A Landmark Piece Of Legislation
The European Union & Council reached provisional agreement on the new ‘Digital Markets Act’ (DMA), a landmark piece of legislation which, among various elements, will seek to impose restrictions on how user data can be shared, while it also aims to dilute the dominance of the big tech players by enforcing more open access. The DMA also aims to make the digital sector fairer and more competitive. Final technical work will make it possible to finalise the text in the coming days.
The Digital Markets Act introduces do's and don’ts for “core platform services,” including social networks and search engines, defined as “gatekeepers” — companies with a market value of more than 75 billion euros or an annual turnover of 7.5 billion. Under the legislation, personal data for targeted advertising will only be allowed with a gatekeepers’ explicit consent and gatekeepers will be required to give users choice over their browser, virtual assistants or search engines. The regulation also requires that large messaging services including WhatsApp and Facebook Messenger will have to “open up and interoperate with smaller messaging platforms, if they so request.

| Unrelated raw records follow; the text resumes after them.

Approximate values from a learned model for possibly hypothetical materials

| Crystal | Functional | Remark | Young's modulus [GPa] |
|---|---|---|---|
| CoVBP metallic glass (atomic ratio Co:V:B:P = 57:14:11:18) | ML-r2SCAN | a learned potential made the glass; the modulus is about 15% above a fully relaxed glass's | 183 |
| amorphous W38Ta43Te19 | ML-r2SCAN | a learned potential made the glass; the modulus is about 15% above a fully relaxed glass's | 117 |
| amorphous Co55P28Zr17 | ML-r2SCAN | a learned potential made the glass; the modulus is about 15% above a fully relaxed glass's | 170 |
| a-Hf–Lu–Y–Ta–O (20.9 at.% Hf, 7.7 at.% Lu, 3.8 at.% Y, 2.4 at.% Ta and 65.2 at.% O) | ML-r²SCAN+rVV10 | a learned potential made the glass | 135 |
| a-Si–Al–P–B–O (16 at.% Si, 8.7 at.% Al, 5.2 at.% P, 4.9 at.% B and 65.3 at.% O) | ML-r²SCAN+rVV10 | a learned potential made the glass | 62 |
| a-Ge–Ta–O (21.2 at.% Ge, 10.4 at.% Ta and 68.4 at.% O) | ML-r²SCAN+rVV10 | a learned potential made the glass | 63 |
| a-Si–B–Li–Al–O (20.1 at.% Si, 10.8 at.% B, 3.4 at.% Li, 3 at.% Al and 62.7 at.% O) | ML-r²SCAN+rVV10 | a learned potential made the glass | 54 |
| a-Ge–Zr–Bi–Zn–O (22 at.% Ge, 6.6 at.% Zr, 3.1 at.% Bi, 3.1 at.% Zn and 65.1 at.% O) | ML-r²SCAN+rVV10 | a learned potential made the glass | 68 |
| a-AgTeSe (atomic ratio Ag:Te:Se = 5:24:71) | ML-r²SCAN+rVV10 | a learned potential made the glass | 16.8 |
| a-Ca–Ti–Si–O (32.7 at.% Ca, 9.7 at.% Ti, 1.8 at.% Si and 55.8 at.% O) | ML-r²SCAN+rVV10 | a learned potential made the glass | 77 |
| a-Nb–Al–Zr–Si–O (13.1 at.% Nb, 9.5 at.% Al, 5.9 at.% Zr, 4.3 at.% Si and 67.3 at.% O) | ML-r²SCAN+rVV10 | a learned potential made the glass | 96 |
| amorphous Si85B15 oxynitride with 39% N | ML-r²SCAN+rVV10 | a learned potential made the glass | 121 |
| a-GaS (atomic ratio Ga:S = 19:81) | ML-r²SCAN+rVV10 | a learned potential made the glass | 17.0 |
| HfFeP metallic glass (atomic ratio Hf:Fe:P = 47:44:9) | ML-r2SCAN | a learned potential made the glass; the modulus is about 15% above a fully relaxed glass's | 111 |
| a-LaSiAs (atomic ratio La:Si:As = 43:40:17) | ML-r²SCAN+rVV10 | a learned potential made the glass | 62 |
| NiTa metallic glass (atomic ratio Ni:Ta = 53:47) | ML-r2SCAN | a learned potential made the glass; the modulus is about 15% above a fully relaxed glass's | 149 |
| a-Hf–Si–La–O (26.4 at.% Hf, 4.1 at.% Si, 3.4 at.% La and 66.1 at.% O) | ML-r²SCAN+rVV10 | a learned potential made the glass | 129 |
| a-SbTeSe (atomic ratio Sb:Te:Se = 27:28:45) | ML-r²SCAN+rVV10 | a learned potential made the glass | 19.9 |
| amorphous As37S26Se37 | ML-r²SCAN+rVV10 | a learned potential made the glass | 14.2 |
| a-Ti–La–Si–Al–O (18.8 at.% Ti, 10.3 at.% La, 4.2 at.% Si, 2.1 at.% Al and 64.6 at.% O) | ML-r²SCAN+rVV10 | a learned potential made the glass | 99 |
| a-TiWSiB (atomic ratio Ti:W:Si:B = 10:4:59:27) | ML-r2SCAN | a learned potential made the glass; the modulus is about 15% above a fully relaxed glass's | 126 |
| a-ScTe (atomic ratio Sc:Te = 58:42) | ML-r²SCAN+rVV10 | a learned potential made the glass | 54 |
| a-Y–Al–O (28 at.% Y, 12 at.% Al and 60 at.% O) | ML-r²SCAN+rVV10 | a learned potential made the glass | 116 |
| a-In–Sn–Si–O (17 at.% In, 15.9 at.% Sn, 3.3 at.% Si and 63.8 at.% O) | ML-r²SCAN+rVV10 | a learned potential made the glass | 112 |
| a-SiC<sub>0.282</sub> (mass density 2.116 g cm⁻³) | ML-r²SCAN+rVV10 | a learned potential made the glass | 107 |
| MoAlW metallic glass (atomic ratio Mo:Al:W = 64:22:14) | ML-r2SCAN | a learned potential made the glass; the modulus is about 15% above a fully relaxed glass's | 180 |
| a-CaSi (atomic ratio Ca:Si = 29:71) | ML-r2SCAN | a learned potential made the glass; the modulus is about 15% above a fully relaxed glass's | 62 |
| a-Hf–Al–Ti–O (18 at.% Hf, 11.6 at.% Al, 5.6 at.% Ti and 64.7 at.% O) | ML-r²SCAN+rVV10 | a learned potential made the glass | 149 |
| amorphous C53H17Ta21O9 at 2.348 g/cm³ | ML-r²SCAN+rVV10 | a learned potential made the glass | 204 |
| amorphous H47C23B12N18 at 2.820 g/cm³ | ML-r²SCAN+rVV10 | a learned potential made the glass | 457 |
| amorphous Co95Sc5 | ML-r2SCAN | a learned potential made the glass; the modulus is about 15% above a fully relaxed glass's | 150 |
| a-Al–Hf–Ta–O (20.3 at.% Al, 8.9 at.% Hf, 6.4 at.% Ta and 64.3 at.% O) | ML-r²SCAN+rVV10 | a learned potential made the glass | 143 |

Cs6Ba2SrTe6 (space group R-3) | ML-r2SCAN+rVV10 | shear elastic modulus: 8 GPa
Al<sub>4</sub>BeS<sub>8</sub>(331) surface (space group F-43m) | ML-r2SCAN | specific surface energy: 0.2 J m-2
Zr2TcSc (space group Fm-3m) | ML-r2SCAN | predicted band-gap energy: 0.0 eV
Sr2Ag3Si (space group Imm2) | ML-r2SCAN | predicted band-gap energy: 0.0 eV
Tl(10-10)–ML GaS interface | ML-r2SCAN+rVV10 | W<sub>ad</sub> (unrelaxed): 0.3 J m-2
C<sub>4</sub>H<sub>16</sub>I<sub>4</sub>N<sub>2</sub>O<sub>2</sub>Pb (space group P2<sub>1</sub>/c) | ML-r2SCAN+rVV10 | valence-band hole effective mass: 0.4 mₑ
amorphous B35H24Si34N7 at 2.484 g/cm³ | ML-r2SCAN (remark: a learned potential made the glass) | low-frequency dielectric constant: 17
Rh<sub>3</sub>RuLa<sub>3</sub>Ca<sub>9</sub>Sr<sub>4</sub>(001) surface (space group C2/m) | ML-r2SCAN | specific surface energy: 0.4 J m-2
In<sub>0.625</sub>Ga<sub>0.375</sub>As/In<sub>0.0625</sub>Ga<sub>0.9375</sub>As heterojunction grown on Si<sub>0.34375</sub>Ge<sub>0.65625</sub>(001) | ML-HSE06 + spin-orbit coupling (remark: this method failed a lab check) | ΔE<sub>v</sub> (In<sub>0.625</sub>Ga<sub>0.375</sub>As relative to In<sub>0.0625</sub>Ga<sub>0.9375</sub>As): 0.2 eV
BaPdMo (space group P213), neutral Pd vacancy, Pd-rich | ML-r2SCAN | formation energy: 2.0 eV
amorphous Si0.9Sc0.1O1.95 on InAlAs2 | ML-r2SCAN with hybrid band edges (remark: a learned potential made the glass; this method failed a lab check) | ΔE<sub>c</sub> (Si<sub>0.9</sub>Sc<sub>0.1</sub>O<sub>1.95</sub> relative to InAlAs<sub>2</sub>): 3.4 eV
ZrTl<sub>2</sub>Se<sub>3</sub> (space group Cmcm) | ML-r2SCAN+rVV10 | valence-band hole effective mass: 0.4 mₑ
BaCl<sub>2</sub>(100) (Pnma)/SrSe(100) (Fm-3m) interface | ML-r2SCAN+rVV10 (remark: this method failed a lab check) | work of separation (WoS): 0.5 J m-2
Pb(110)–ML GaS interface | ML-r2SCAN+rVV10 with HSE06 band edges (remark: this method failed a lab check) | electron injection barrier: 0.4 eV
Hf<sub>0.83</sub>Y<sub>0.17</sub>O<sub>1.915</sub> glass | ML-r2SCAN+rVV10 (remark: a learned potential made the glass) | ρ: 8.8 g cm⁻³
HfMgNa<sub>2</sub>Se<sub>4</sub> (space group P2/m) | ML-HSE06 | predicted band-gap energy: 1.6 eV
Ni<sub>4</sub>Co<sub>4</sub>ScMg<sub>3</sub> (space group R3m) | ML-r2SCAN | predicted band-gap energy: 0.0 eV
amorphous Zr0.8Ta0.2O2.1 on Ge | ML-r2SCAN with hybrid band edges (remark: a learned potential made the glass; this method failed a lab check) | ΔE<sub>c</sub> (Zr<sub>0.8</sub>Ta<sub>0.2</sub>O<sub>2.1</sub> relative to Ge): 2.0 eV
RuMn<sub>3</sub>N (space group Pmmm) | ML-r2SCAN | average linear thermal expansion coefficient at 300 K: 10 ppm/°C
MoO<sub>2</sub>(100) (P4<sub>2</sub>/mnm)/LaCuOS(102) (P4/nmm) interface | ML-r2SCAN+rVV10 with HSE06 band edges (remark: this method failed a lab check) | electron injection barrier: 2.4 eV
Tl9GaTi3O12 (space group C2/c), interstitial O, in the growth that favours it most | ML-r2SCAN with HSE06 band edges (remark: further charges may be stable) | formation energy for E<sub>F</sub> in the middle of the band gap: 1.0 eV
Sc2TiIr5B2 (space group P4/mbm), (201) surface | ML-PBEsol | specific surface energy: 2.5 J m-2
Mn2FeMoO6 (space group Pna21), Mo and Fe on each other's sites, charge: 0 | ML-r2SCAN+U | formation energy of a pair of neighbouring anti-site defects: 0.6 eV
Ge<sub>0.7</sub>Hf<sub>0.3</sub>O<sub>2</sub> glass | ML-r2SCAN+rVV10 (remark: a learned potential made the glass) | ρ: 5.4 g cm⁻³
SrFe2P4 (space group I4/mmm) | ML-r2SCAN | bulk resistivity at room temperature: 45 uOhm cm
As<sub>40</sub>S<sub>42</sub>Si<sub>18</sub> glass | an ML model of a learned potential | ρ: 2.7 g cm⁻³
SnAs<sub>2</sub>S<sub>6</sub>(0001) surface (space group R3) | ML-r2SCAN | IP: 6.5 eV
CrCaP<sub>2</sub>O<sub>7</sub>(13-3) surface (space group Cc) | ML-r2SCAN+U | specific surface energy: 0.8 J m-2
TaNiPt2 (space group Cmcm) | ML-r2SCAN | unscreened plasma frequency: 3.3 eV
SrZnGe2 (space group P21/m) | ML-r2SCAN (remark: without LO-TO splitting) | highest optical phonon frequency at Γ: 246 1/cm
AuPb<sub>2</sub> contact on Ge(110) | ML-r2SCAN | interfacial energy σ: 0.6 J m-2
C12H14AgN7O3(31-1) slab (space group C2/c) | ML-r2SCAN+rVV10 | IP: 5.2 eV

At the ML-r²SCAN level, a substitutional Ge impurity at the P site (GeP) in PN (F-43m) (remark: further charges may be stable) shows a transition level above valence band (+1/0) of 0.76 eV. According to ML-r²SCAN, LuTl3As6H6O18 (Pnma) has an electronic permittivity by r2SCAN of 3.13. According to ML-r2SCAN+rVV10 with HSE06 band edges, Fm-3m LaP(100) on Fm-3m MgO(100) has a valence offset (film less substrate) of 2.95 eV. At the ML-HSE06 level, Pm on Zn's site in BaZnO2 (P3121) (remark: further charges may be stable; 4f levels left out) shows a transition level above valence band (+1/0) of 3.85 eV. According to ML-r²SCAN, Ba7Ta8O24 (P-3) has a bulk modulus of 179 GPa. At the ML-HSE06 level, Ge7H6Cl4F2O2 (Cc) shows an estimated band gap of 3.82 eV. According to an ML model of a dielectric-dependent hybrid+SOC, Sr0.5Ca0.5Zr0.75Sn0.25O3/BaZr0.75Hf0.25O3 on LaInO3(001) (remark: this method failed a lab check) has a hole barrier from the first layer into the second of -0.15 eV. At the ML-r2SCAN+rVV10 level, the Pd2Se5 bilayer (remark: this method failed a lab check) shows a work of separation of 0.484 J/m². According to ML-r²SCAN, a-(SiO2)0.521(Y2O3)0.212(MgO)0.182(TiO2)0.085 (remark: a learned potential made the glass) has a formation energy of -3.27 eV/atom. According to ML-r2SCAN+rVV10, SeS2 (0001) (R-3m) has an ionization energy of 6.01 eV. According to ML-HSE06, CsLiGaF5 (I-42d) has an estimated band gap of 8.42 eV. According to ML-r2SCAN+rVV10, the (010) surface of VSbP (Pmn21) has a work function of 4.87 eV. At the ML-r2SCAN+rVV10 level, CaAl4SnS8 (R3m) (remark: without LO-TO splitting) shows a highest zone-center phonon of 467 cm⁻¹. At the ML-r2SCAN with HSE06's shift level, a-Ge24Te64Se12 (at.%) (remark: a learned potential made the glass; this method failed a lab check) shows an estimated Tauc gap of 0.68 eV. According to ML-r2SCAN+rVV10, SnF4 (001)/rhombohedral Al2O3 (01-12) (remark: this method failed a lab check) has a work of separation of 0.80 J/m². At the ML-HSE06 level, a-Si0.62Al0.38O1.339N0.314 (remark: a learned potential made the glass) shows an estimated gap with tail states of 4.81 eV. According to ML-r2SCAN+rVV10, amorphous Zn53Ga27Si20 oxide (remark: a learned potential made the glass) has a Young's modulus of 88 GPa. According to ML-r2SCAN with HSE06's shift, amorphous Ge48Te39Se13 (remark: a learned potential made the glass; this method failed a lab check) has an estimated Tauc gap of 0.42 eV. At the ML-r2SCAN+rVV10 level, YSc4C4 (0 0 1) (I4/m) shows a work function of 3.73 eV. According to an ML model of a learned potential, a-Si0.68Y0.27Al0.05O1.577N0.175 has a density of 3.17 g/cm³. According to ML-r2SCAN on a learned potential's paths, migration of the Mg interstitial in MgZn3S4 (P-43m) (ion charge: 2, path: the easiest) has a migration barrier of 0.91 eV. At the ML-HSE06+SOC level, the junction between AlSb and InxAl1−xAs (x = 0.6875), strained to GaSb (001) (remark: this method failed a lab check) shows an electron barrier from the first layer into the second of -1.03 eV. At the ML model of a learned potential level, amorphous Si13Se71Te16 shows a density of 4.06 g/cm³. At the ML-r2SCAN with HSE06 band edges level, the ZrIr2–diamond (001) interface (remark: this method failed a lab check) shows an electron barrier of 4.13 eV. According to ML-r²SCAN, ZnAu2F8 (P1) has an electron effective mass of 2.49 electron masses. At the ML-r²SCAN level, Zr3PN (0 0 1) (Cmcm) shows a surface energy of 2.05 J/m². At the ML-r²SCAN level, MnRhAs (P-62m) (remark: without LO-TO splitting) shows a highest zone-center phonon of 265 cm⁻¹. At the ML-r²SCAN level, the ScIr–GaN (0001) interface shows an interface energy of 1.30 J/m². At the ML-r²SCAN level, Na3Ta18C7N10 (P-3m1) shows a phonon-limited resistivity at 300 K of 49 μΩ cm. At the ML-r²SCAN level, DyNiSi2 (Cmcm) shows a plasma frequency of 4.82 eV. At the ML-r²SCAN level, Y2Co3Ga9 (Cmcm) shows a plasma frequency of 2.87 eV. At the ML-r²SCAN level, Zr5Si3 (P6_3/mcm) shows a plasma energy in r2SCAN of 2.78 eV.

A key part of the proposal aims to also eliminate what the EU is calling ‘killer acquisitions’: “The Commission might prohibit gatekeepers from engaging on acquisitions in the areas relevant to this regulation, such as digital or to the use of data related sectors e.g. gaming, research institutes, consumer goods, fitness devices, health tracking financial services, and for a limited period of time where this is necessary and proportionate to undue the damage caused by repeated infringements or to prevent further damage to the contestability and fairness of the internal market.”
Several international digital specialists have praised the EU’s Digital Market Act, but say its primary aim is to foster competition among tech companies while trying to reign in some of the tech giants. They say its primary focus is not protecting the personal information of digital users. European Union ‘Digital Market Act’ is good, but for online users-It’s not good enough. As with GDPR, there will be messiness. Implementation of some of the EU’s new rules — especially around messaging app interoperability — could be treacherous. But this is what happens when an industry fails to self-regulate. The government can step in and do it for them. We’re starting to see some moves that could’ve warded off the EU’s intervention — such as Google’s reform with Android — but it’s looking like it’s too little too late. The tech critics had some valid points. And after seeming ineffective for some time, it’s clear they’re going to land some punches.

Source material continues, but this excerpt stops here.